Last year a proposal for a new casino to be built by two northwestern Minnesota tribal governments -- White Earth and Red Lake -- passed a key House committee. Since then, the Leech Lake band has said it would be interested in joining the coalition.
A proposal to allow a Las Vegas-owned casino to be built near the Mall of America Minnesota has so far has received less support, but some such proposal is likely to be on the table again this year.
While few think an erosion of the Republican House majority will take the gambling issue off the table in 2005, having more Democrats in the House may push gambling lower on the agenda.
Democrats generally have opposed expanding gambling beyond where it's already permitted, in part because it could take business away from the 11 tribes that have relatively successful casinos now in the state.
Pawlenty repeatedly has said expanding gambling beyond existing casinos isn't his first choice. He'd prefer to negotiate with the tribes to figure out a way they could make more money, and give a larger portion to the state.
"We want the tribes to be our partners," he said. But if that doesn't happen, "we have to explore other options."
DFL leaders say they're all for negotiating something that's good for the state as long as it's good for the tribes.

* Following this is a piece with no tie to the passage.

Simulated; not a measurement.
{"formula": "CaMg2OsH8", "space_group": "P-3m1", "property": "Mössbauer parameters", "of": {"nucleus": "189Os"}, "method": {"name": "r²SCAN", "program": "dft", "known_error": "In our tests its isomer shifts missed 5 measured ones by 0.18 mm/s on average, of a range of 5.3."}, "notes": ["The parameters are for atoms at rest. They are calculated with harder PAW data than usual. Velocities are for the γ ray of 36.2 keV. The coupling is eQVzz, for the ground level's tabulated quadrupole moment Q of +860 mb (Stone, IAEA, INDC(NDS)-0833, 2021).", "The isomer shift is against a source of ¹⁸⁹Ir, from the density at the nucleus by a straight line that is fitted to the measured shifts of 5 sites. So few sites, none of them in an alloy, make the known error itself unsure, and three of them are complex ions, which we calculated in salts of our own choice. We haven't compared this nucleus's calculated couplings with measured ones.", "Spin–orbit coupling is left out, which can move the gradients at and beside Os. In our tests it moved some heavy elements' by next to nothing, and Bi's in Bi₂Se₃ by over half.", "The remaining notes are on the crystal's structure and ground state.", "The gap in r²SCAN is typically 20 to 30% too narrow, by our tests."], "structure": {"cell": {"a": 4.605, "c": 6.298}, "sites": [["Ca", "1a", 0, 0, 0], ["Mg", "2d", "1/3", "2/3", 0.3631], ["Os", "1b", 0, 0, 0.5], ["H", "2d", "1/3", "2/3", 0.0635], ["H", "6i", 0.1683, 0.8317, 0.6632]], "relaxed_in": "r²SCAN", "starting_structure": "a calculated one, made by putting other elements into a structure from the Materials Project or the Crystallography Open Database and relaxing it with the learned potential PET-OMat"}, "values": {"sites": {"Os": {"isomer_shift_mm_per_s": -0.03}}}, "ground_state": {"method": "r²SCAN", "program": "dft", "energy_above_hull_meV_per_atom": 14, "magnetic_order": "none"}, "notes_on_the_results": {"notes": ["By Löwdin's projections, Os's d orbitals hold 7.61 electrons, and dxy + dx²−y² − (dxz + dyz)/2 − dz² is +0.12, with z along the axis of Vzz. These counts move charge from anions to cations, so they compare only between sites with like neighbours, and to about 0.03 electron. A positive imbalance makes Vzz more positive, but uneven p orbitals, which aren't counted, often outweigh it."]}, "run_times": {"this_property": ["r²SCAN single point with electric field gradients (12 atoms, 384 k-points, 800 eV cutoff): 12 s on 4 vCPUs (Intel Xeon).", "r²SCAN single point (12 atoms, 384 k-points): 12 s on 4 vCPUs (Intel Xeon).", "Together these used 96 vCPU-seconds."]}}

Senate Majority Leader Dean Johnson, DFL-Willmar, thinks it's inevitable that gambling in Minnesota will change "some how, some way." But, he said, that should happen diplomatically rather than in a "heavy-handed, punitive way."
Rep. Matt Entenza, whose DFL members now number only two fewer than the Republican majority, was more blunt: "The public has no appetite for Las Vegas-style casinos."